Notice the first row returned:

["supernova.mfo.de",2,1,"CRIT - CRITICAL - no running TOP app!"],

I consider that no top running app is a "normal(ish)" situation, not a critical error... it'd be better if the standard return could contemplate the fact that no app is running so I can parse critical errors as such and generate an error in the log.

PS: I'm parsing the return with a regexp, so we should have a well defined (documented, ideally) response... otherwise the regexp will break if something I've never seen before appears, like with this case.

malex984 commented 8 years ago

Well i think missing top GUI application must be a critical error on a station.

On a server i think we should monitor OMD server and your nodeJS back-end per heartbeat.

How do you get the host status? I will look into adding more Business Intelligence (see https://mathias-kettner.de/checkmk_bi.html) to reflect the framework health better...
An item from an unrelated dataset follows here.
{"formula": "SiGe (100) covered by TiRu", "xc": "ML-r2SCAN with HSE06 band edges", "remark": "this method failed a lab check", "barrier height ΦBn [eV]": 0.57}
{"formula": "cubic Si (100) covered by tetragonal Cu2CdGeSe4 (103)", "xc": "ML-r2SCAN+rVV10 with HSE06 band edges", "ΔEv (film relative to the substrate) [eV]": -0.09}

elondaits commented 8 years ago

It's not a critical error from the viewpoint of MKLivestatus, so it shouldn't report it as such. MKLivestatus doesn't know about GUI applications, exhibits, etc... it's further down the path, in dockapp, where there's a configuration that states "what things should look like", that the status reported by MKLivestatus can be interpreted as an error. Case in point: Right now it's reporting a critical error that is not a critical error so I had to add a special case to my code saying "this is not a critical error, don't log it or throw an exception, and instead report no app is running"...

... If no top app is running in a station that's what I should report: "there's no app running here"... not shutdown the system because there's a critical error.

elondaits commented 8 years ago

PS: I get host info through

GET hosts
Columns: name state state_type
OutputFormat: json
ColumnHeaders: on
elondaits commented 8 years ago

To make it clearer: My current query to MKLivestatus means "Tell me which top apps are running in the stations and their status"... so "no app" is a valid answer I can see what to do with. It's better for me to have an answer I can parse and interpret instead of a "critical error" with a human readable message that could be anything.

It's as if you were querying a database with valid SQL and instead of getting an empty recordset because there are no matching records you got a critical error. Sometimes an empty result is a valid result.

malex984 commented 8 years ago

The idea is that OMD knows about the dockapp-specific checks and is supposed to derive the host status on it's own. Current logic is that there must be a single running GUI application on each station.

Note that supernova is currently commented out in the STATIONS/list - it should not be visible via your UI (at least by default). Also there may be other monitored agents at OMD (not listed in the list). But all the listed stations (excluding the commented-out) must be monitored via OMD under the same host-name (== station_id from their corresponding station.cfg)

elondaits commented 8 years ago

That assumes:

But AT LEAST I ask:

Give me an error code for "no top app" instead of a generic critical error. I can parse and interpret an error code. Right now I have a line in my code that reads:

    if (station.app_id === 'CRIT - CRITICAL - no running TOP app!') {
      // handle the case
    } 

and that's unacceptable for something new (not legacy) we're developing ourselves. It makes no sense I'm parsing an arbitrary human readable string to handle an error condition I can understand and work around and inform the user of, instead of having to say "There's something wrong... either it's on fire or no top app running".

malex984 commented 6 years ago

I am pretty sure that the critical state of a service is indicated via service check state... But it should also be possible to get the plugin exit codes or check the beginning of plugin output message for the following prefixes:

0 OK
1 WARN
2 CRIT 3 UNKN

dockapp_top1 (or hilbert_top1) can possibly have the following outputs:

OK - TOP: .... WARNING - \d+ TOPs: ... CRITICAL - no running TOP app! CRITICAL - cannot determine TOP app's info

elondaits commented 6 years ago

Here's a TL;DR for you:

The system starts and stops stations, so at some points in its normal operation stations won't have any top app running. This should not be informed as a critical error, because it's normal.

The state is informed through an ID, a prefix, and a human readable message. Currently I need to parse the third thing to know I must ignore the "critical" error. That's bad.